When it comes to face to face training, the most important aspect is the non-verbal communication between the trainer and the trainees. In other words, your body language matters.
What most trainers fail to focus on during their sessions is their awareness of their own signs and signals of body language. From your movements, gestures, facial expressions and even shifting your body weight from one side to the other, it indicates to the audience that something is going on. Our body language says something about us, and whatever you feel can be reflected out to your trainees. Surprisingly, your body language could put you in a better position to communicate effectively with the audience.
The reverse is also true; it can also send mixed messages to people. Whilst our mind is thinking of one thing, we could delivering it entirely differently through our body language. This non-verbal language will affect how we act and react to others, and how they react to us, as trainers.
In this article, we will provide you with some simple body language tips in order to improve your face to face training skills, to help you conduct your session more effectively.
The Power Pose
One of the body language tips to improve your face to face training is by having a power pose. A simple example of a simple power pose is standing with your legs and arms stretched wide open. Think of the superhero, Wonder Woman. This pose leads to increased feelings of power and a higher tolerance for risk.
The power pose not only sends a message to your trainees that you are serious and in control, it also instantly boosts your confidence level, enabling you to give a great training session.
Facial expressions are one of the aspects of body language that we often forget about. You do not want to look nervous or appear boring during your face to face training session; otherwise your trainees will react the same way. When you appear nervous, they will feel nervous as well – wondering if your session is worthwhile or otherwise.
So with your power pose, remember to smile! A genuine smile not only stimulates your own sense of well-being, it also shows your trainees that you are approachable. Most importantly, smiling while giving eye contact influences how other people respond to you.
Remember that when you smile at someone, they almost always smile in return.
Another one of the body language tips to improve your training delivery, is noticing your own hand gestures. Since gesture is linked to speech, gesturing during your face to face training session can actually boost your thinking.
If you keep your hands locked at your sides or leaving your hands in your pocket you will look nervous and your presentation will lack the visual element to accompany and enhance your words. Also, do your best to avoid folding your arms across your chest, this gesture will most likely be interpreted as you closing yourself off from the audience.
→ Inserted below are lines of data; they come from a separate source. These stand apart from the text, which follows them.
Estimated by a model fitted to DFT

* monoclinic Ga2O3, nearest-neighbor pair of a Zr atom occupying a Ga site and Mo at a Ga site: surrogate HSE06 (remark: shallow levels aren't counted) +3/+2 charge-state transition energy above the VBM 1.7 eV
* α-Al2O3 (R-3c), Sn on Al's site next to interstitial Cl: estimated HSE06 (remark: shallow levels aren't counted) transition level above valence band (0/-2) 6.1 eV
* silicon, Pt on Si's site next to interstitial Si: ML-predicted HSE06 (remark: shallow levels aren't counted) transition level above valence band (+2/+1) 0.23 eV
* 4H-SiC (P63mc), Cl on C's site next to S on C's site: ML-estimated HSE06 (remark: shallow levels aren't counted) +4/+3 thermodynamic level (from VBM) 1.08 eV
* diamond, Lu-on-C substitution with N occupying one C site as its nearest neighbour: ML-estimated HSE06 (remark: shallow levels aren't counted) 0/-1 level, VBM-referenced 4.57 eV
* α-quartz SiO2, Ga_Si substitutional defect adjacent to Ag occupying one Si site: ML-HSE06 (remark: shallow levels aren't counted) energy of the -1/-2 transition above the valence band top 2.76 eV
* monoclinic HfO2, first-neighbour pair formed by Li occupying one Hf site and the Ag-on-Hf substitution: ML-estimated HSE06 (remark: shallow levels aren't counted) transition level above valence band (-5/-6) 2.9 eV
* HfSiO4 (I41/amd), antimony replacing a hafnium atom beside copper on the hafnium site: ML-predicted HSE06 (remark: shallow levels aren't counted) ε(-2/-4) − E_V 5.09 eV
* zinc-blende GaSb (F-43m), Nb at a site normally held by Ga adjacent to F at a site normally held by Sb: estimated HSE06 (remark: shallow levels aren't counted) energy of the +2/0 transition above the valence band top 0.24 eV
* monoclinic ZrO2 (P21/c), first-neighbour pair formed by W on the Zr sublattice and the N_O substitutional defect: ML-predicted HSE06 (remark: shallow levels aren't counted) thermodynamic +7/+6 level above the valence band 0.54 eV
* B4 ZnO, Cd on Zn's site next to Mg on Zn's site: ML-HSE06 (remark: shallow levels aren't counted) +1/0 level, VBM-referenced 0.3 eV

Remember, you are not playing charades, so do not move your hands vigorously as this may distract trainees from actually concentrating on your talk.
What you can do during your training session is to constantly move your hands but not too often. For example, you can wave your hand to the screen when you are showing a graph or chart on your presentation slides. At times, you may wonder where to put your hands.
Get used to standing with your arms relaxed and by your sides. You will automatically bring them up when you make gestures or comments. Just remember to rest them on the side from time to time and you will look relaxed and develop a strong, positive posture.
Use your Space
A simple body language tip to improve your face to face training is by using your personal space. When you are running your training presentation, it can be conducted in a small venue or a large stage with a large number of trainees.
Trying heading to the venue of the session earlier so that you can take a look at the space available and work out your movements on stage, instead of planning to just stand in the middle and not move about. Heading to the venue earlier also allows you to prepare your slides and/or setup your projectors (if required).
Learn how to occupy space in a way that asserts your comfort in the spotlight. Nothing portrays confidence like a trainer who is at ease and can be themselves in front of an audience.
The last body language tip to improve your face to face training is your eye contact with your trainees. They say the eyes are the window to the soul, so get to your trainees’ soul by looking into their eyes; but not all the time!
Eyes are a way of reinforcing a message you are communicating to the audience, regardless if you are delivering a presentation or talking one-on-one. Make eye contact when you are stressing an important point during your session. The eye contact enhances the use of voice to stress that this is more important than what I have said up to this point.
Remember that when you speak, the stage is your world and more than half of your impact as a trainer depends on your body language. You may have prepared the perfect presentation and created a visually stunning slide deck, but be sure that you have control over what you are saying with your body language.
Try these body language tips to improve your face to face training on your next training session.